Building Universal Binaries

If you want to build a Universal Binary that runs natively on both Panther (PowerPC) and Tiger (PowerPC and Intel) then you'll have to make some custom build settings. From reading the xcode-users mailing list and revising the Apple release notes and documentation a few things have become clear to me.

Most importantly, you'll need to set these custom, per-architecture build settings:

SDKROOT_ppc = /Developer/SDKs/MacOSX10.3.9.sdk
SDKROOT_i386 = /Developer/SDKs/MacOSX10.4u.sdk

And a few things I've found out along the way:

(1) If you use a custom SDK (as is the case here) then the "Mac OS X Deployment Target" (MACOSX_DEPLOYMENT_TARGET) has no effect, because it is overridden by the SDK. Despite this postings from Apple employees indicate that you should set it anyway to the lowest version on which you wish to run (in this case 10.3). [Update: this is explained fairly well here.]

(2) If you choose a custom SDK in the "Get Info" dialog for your project then it will be overridden by your per-architecture SDKROOT settings. If you get a bunch of linker errors on the i386 build then it could be because you have an old, empty SDKROOT environment variable being passed to the linker; if you suspect this is the case you can set up a dummy shell script phase and inspect which environment variables are being set. (The solution in this case is to set an SDK, I'd recommend the 10.4 Universal SDK, in the "Get Info" window to prevent an empty SDKROOT environment variable from being passed to the linker.)

(3) You'll probably see warnings like this "ld: warning -prebind ignored because MACOSX_DEPLOYMENT_TARGET environment variable greater or equal to 10.4" when doing the i386 part of the build. You can suppress these by turning off prebinding in the Build Settings and adding the following only to the ppc build:

OTHER_LDFLAGS_ppc = -prebind

In this way you get prebinding on 10.3 (good) and not on 10.4 (also good) and no warnings during the build (very good).

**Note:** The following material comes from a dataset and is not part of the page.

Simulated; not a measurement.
{"material": "amorphous Si₀.₉Al₀.₁O₁.₁₉N₀.₅₁ on GaN", "family": "amorphous insulators on GaN and silicon carbide", "design": {"channel": "GaN", "host": "Si", "guest": "Al", "share": 0.1, "nitrogen": 0.3}, "what": "one periodic stack of amorphous Si₀.₉Al₀.₁O₁.₁₉N₀.₅₁ and GaN(0001), with two interfaces", "formula": "Al5Ga120H18N147O62Si43", "method": "Quenched from the melt with the learned potential PET-MAD, and partly relaxed in r²SCAN with the channel's inner planes held. The barriers use this stack's line-up, HSE06 edges for the channel, and dielectric-dependent PBE0 edges for the vibrating glass. The channel is two mirrored halves, whose backs are capped with hydrogen and face each other across a gap.", "check_against_measurements": {"summary": "Barriers for holes were compared with 18 photoemission values from three groups, mostly of simple oxides on GaN. A change of insulator within one group's values was 0.63 eV off, against 1.03 eV for predicting no change, but among the metal oxides alone it was hardly better than predicting no change. Barriers for electrons failed the same check (1.6 eV off, no better than no change), and oxynitrides, the interface's own dipole and the other properties are unchecked.", "properties": {"barrier for holes": {"bar": "missed, with an error in a change of 0.63 eV, where 0.5 was allowed and predicting no change gives 1.03", "least_change_taken_as_resolved": "0.65 eV"}}, "failed": {"barrier for electrons": "an error in a change of 1.63 eV, against a bar of 0.50 and 1.60 for predicting no change"}}, "known_limit": "Against 12 measured cases on GaN and SiC, ten of this method's conduction edges were within about 0.8 eV, as often high as low. MgO's was about 3 eV too low, and that of an oxide of Al and Ti 1.5 eV too high. So a change in the barrier for electrons between insulators was no better than predicting none.", "caveats": ["By our own rule, a cell is partly crystallised if its cations' strongest Bragg peak is over half a perfect crystal's. Glassy ones have 0.15 to 0.4 of it, and some lie between.", "The hybrid's gaps of these glasses can miss those of real films by about 2 eV either way. Silica's is 9.9 eV against a measured 8.9 (Afanas'ev and Stesmans, 2000), and MgO's barriers on GaN are 2.3 eV for holes and 0.1 for electrons, against a measured 1.2 and 2.8 (Supardan and colleagues, 2019)."], "against_photoemission": "This very pair wasn't compared. In the check's SiO₂ on GaN, the barrier for holes is within 0.1 eV of the median of 2 series of measurements (whose values span 1.2 eV). Nitrogen moves the valence edge, and this design may miss by another amount.", "quench_ps": 13.8, "partly_crystallised": false, "strongest_bragg_peak_of_the_cations": 0.148, "barriers_ev": {"electrons": 3.1, "holes": 0.858}, "r2scan_gap_at_one_k_point_ev": 0.114, "largest_force_left_ev_angstrom": 0.111, "structure_from_learned_potential": {"lattice_angstrom": [[9.567, 5.524, 0.0], [-9.567, 5.524, 0.0], [0.0, 0.0, 46.553]], "sites_fractional": [["Ga", 0.0045, 0.5016, 0.6009], ["Ga", 0.1704, 0.8321, 0.6046], ["Ga", 0.0007, 0.9989, 0.597], ["Ga", 0.167, 0.3341, 0.6], ["Ga", 0.3398, 0.6555, 0.6067], ["Ga", 0.3331, 0.162, 0.5953], ["Ga", 0.5037, 0.4974, 0.6021], ["Ga", 0.6684, 0.8354, 0.6], ["Ga", 0.4941, 0.0046, 0.606], ["Ga", 0.6713, 0.3339, 0.6008], ["Ga", 0.8392, 0.6714, 0.6011], ["Ga", 0.8366, 0.1702, 0.5994], ["N", 0.1771, 0.6672, 0.5913], ["N", 0.3312, 0.9958, 0.5875], ["N", 0.1683, 0.1661, 0.5873], ["N", 0.3384, 0.4965, 0.5883], ["N", 0.4975, 0.8346, 0.5929], ["N", 0.5026, 0.331, 0.5891], ["N", 0.6661, 0.6647, 0.5893], ["N", 0.8322, 0.9998, 0.5869], ["N", 0.6635, 0.1641, 0.5895], ["N", 0.8342, 0.5024, 0.5885], ["N", 0.0071, 0.834, 0.5879], ["N", 0.0046, 0.337, 0.5861], ["Ga", 0.1688, 0.667, 0.5478], ["Ga", 0.3328, 0.9973, 0.5458], ["Ga", 0.1663, 0.1673, 0.5448], ["Ga", 0.3338, 0.5004, 0.5464], ["Ga", 0.4982, 0.8333, 0.5479], ["Ga", 0.5016, 0.3345, 0.5456], ["Ga", 0.6667, 0.6661, 0.5463], ["Ga", 0.8325, 0.0001, 0.5451], ["Ga", 0.6654, 0.1655, 0.5467], ["Ga", 0.834, 0.5005, 0.5462], ["Ga", 0.0018, 0.8327, 0.546], ["Ga", 0.0007, 0.3343, 0.5453], ["N", 0.0, 0.5, 0.5332], ["N", 0.1667, 0.8333, 0.5332], ["N", 0.0, 0.0, 0.5332], ["N", 0.1667, 0.3333, 0.5332], ["N", 0.3333, 0.6667, 0.5332], ["N", 0.3333, 0.1667, 0.5332], ["N", 0.5, 0.5, 0.5332], ["N", 0.6667, 0.8333, 0.5332], ["N", 0.5, 0.0, 0.5332], ["N", 0.6667, 0.3333, 0.5332], ["N", 0.8333, 0.6667, 0.5332], ["N", 0.8333, 0.1667, 0.5332], ["Ga", 0.0, 0.5, 0.4911], ["Ga", 0.1667, 0.8333, 0.4911], ["Ga", 0.0, 0.0, 0.4911], ["Ga", 0.1667, 0.3333, 0.4911], ["Ga", 0.3333, 0.6667, 0.4911], ["Ga", 0.3333, 0.1667, 0.4911], ["Ga", 0.5, 0.5, 0.4911], ["Ga", 0.6667, 0.8333, 0.4911], ["Ga", 0.5, 0.0, 0.4911], ["Ga", 0.6667, 0.3333, 0.4911], ["Ga", 0.8333, 0.6667, 0.4911], ["Ga", 0.8333, 0.1667, 0.4911], ["N", 0.1667, 0.6667, 0.4774], ["N", 0.3333, 1.0, 0.4774], ["N", 0.1667, 0.1667, 0.4774], ["N", 0.3333, 0.5, 0.4774], ["N", 0.5, 0.8333, 0.4774], ["N", 0.5, 0.3333, 0.4774], ["N", 0.6667, 0.6667, 0.4774], ["N", 0.8333, 1.0, 0.4774], ["N", 0.6667, 0.1667, 0.4774], ["N", 0.8333, 0.5, 0.4774], ["N", 0.0, 0.8333, 0.4774], ["N", 1.0, 0.3333, 0.4774], ["Ga", 0.1667, 0.6667, 0.4353], ["Ga", 0.3333, 1.0, 0.4353], ["Ga", 0.1667, 0.1667, 0.4353], ["Ga", 0.3333, 0.5, 0.4353], ["Ga", 0.5, 0.8333, 0.4353], ["Ga", 0.5, 0.3333, 0.4353], ["Ga", 0.6667, 0.6667, 0.4353], ["Ga", 0.8333, 1.0, 0.4353], ["Ga", 0.6667, 0.1667, 0.4353], ["Ga", 0.8333, 0.5, 0.4353], ["Ga", 0.0, 0.8333, 0.4353], ["Ga", 1.0, 0.3333, 0.4353], ["N", 0.0, 0.5, 0.4216], ["N", 0.1667, 0.8333, 0.4216], ["N", 0.0, 0.0, 0.4216], ["N", 0.1667, 0.3333, 0.4216], ["N", 0.3333, 0.6667, 0.4216], ["N", 0.3333, 0.1667, 0.4216], ["N", 0.5, 0.5, 0.4216], ["N", 0.6667, 0.8333, 0.4216], ["N", 0.5, 0.0, 0.4216], ["N", 0.6667, 0.3333, 0.4216], ["N", 0.8333, 0.6667, 0.4216], ["N", 0.8333, 0.1667, 0.4216], ["Ga", 0.0, 0.5, 0.3795], ["Ga", 0.1667, 0.8333, 0.3795], ["Ga", 0.0, 0.0, 0.3795], ["Ga", 0.1667, 0.3333, 0.3795], ["Ga", 0.3333, 0.6667, 0.3795], ["Ga", 0.3333, 0.1667, 0.3795], ["Ga", 0.5, 0.5, 0.3795], ["Ga", 0.6667, 0.8333, 0.3795], ["Ga", 0.5, 0.0, 0.3795], ["Ga", 0.6667, 0.3333, 0.3795], ["Ga", 0.8333, 0.6667, 0.3795], ["Ga", 0.8333, 0.1667, 0.3795], ["N", 0.1667, 0.6667, 0.3658], ["N", 0.3333, 1.0, 0.3658], ["N", 0.1667, 0.1667, 0.3658], ["N", 0.3333, 0.5, 0.3658], ["N", 0.5, 0.8333, 0.3658], ["N", 0.5, 0.3333, 0.3658], ["N", 0.6667, 0.6667, 0.3658], ["N", 0.8333, 1.0, 0.3658], ["N", 0.6667, 0.1667, 0.3658], ["N", 0.8333, 0.5, 0.3658], ["N", 0.0, 0.8333, 0.3658], ["N", 1.0, 0.3333, 0.3658], ["H", 0.3333, 1.0, 0.3439], ["H", 0.1667, 0.1667, 0.3439], ["H", 0.3333, 0.5, 0.3439], ["H", 0.5, 0.8333, 0.3439], ["H", 0.6667, 0.6667, 0.3439], ["H", 0.6667, 0.1667, 0.3439], ["H", 0.8333, 0.5, 0.3439], ["H", 0.0, 0.8333, 0.3439], ["H", 1.0, 0.3333, 0.3439], ["Ga", 0.9992, 0.513, 0.9984], ["Ga", 0.165, 0.8399, 0.9931], ["Ga", 0.9979, 0.0126, 0.001], ["Ga", 0.1696, 0.3417, 0.0057], ["Ga", 0.3312, 0.6704, 0.003], ["Ga", 0.3166, 0.1645, 0.9946], ["Ga", 0.5008, 0.5006, 0.0034], ["Ga", 0.6602, 0.8303, 0.0037], ["Ga", 0.5044, 0.0001, 0.9988], ["Ga", 0.6663, 0.3343, 0.0012], ["Ga", 0.8311, 0.6671, 0.002], ["Ga", 0.8439, 0.1674, 0.0011], ["N", 0.1656, 0.6768, 0.0129], ["N", 0.3342, 0.0055, 0.0091], ["N", 0.166, 0.1715, 0.0156], ["N", 0.3373, 0.5052, 0.0162], ["N", 0.4979, 0.8353, 0.0161], ["N", 0.49, 0.3275, 0.0119], ["N", 0.6633, 0.6663, 0.0158], ["N", 0.8257, 0.9954, 0.0153], ["N", 0.6726, 0.167, 0.0125], ["N", 0.8315, 0.5015, 0.0148], ["N", 0.0003, 0.8416, 0.0113], ["N", 0.0003, 0.3438, 0.0129], ["Ga", 0.1658, 0.6688, 0.0551], ["Ga", 0.3327, 0.0003, 0.0536], ["Ga", 0.1678, 0.1664, 0.0568], ["Ga", 0.3347, 0.5016, 0.0576], ["Ga", 0.4997, 0.8339, 0.057], ["Ga", 0.4974, 0.331, 0.0553], ["Ga", 0.6666, 0.6666, 0.0573], ["Ga", 0.8327, 0.9994, 0.057], ["Ga", 0.6669, 0.1658, 0.0554], ["Ga", 0.8335, 0.4999, 0.0562], ["Ga", 0.0016, 0.8348, 0.0547], ["Ga", 0.999, 0.3354, 0.0561], ["N",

(4) Finally, in some of my projects (but not all of them) I get i386 linker errors in debug builds unless I turn off ZeroLink. Not sure why these warnings appear in some projects but not others. Some Apple folk recommend not including the i386 architecture in your debug builds because you can't run a debug build on a machine other than the one on which it was built, but seeing as I want to use exactly the same xcodeproj file regardless of whether I am performing the build on a PowerPC or an Intel machine I want my debug builds to include both architectures.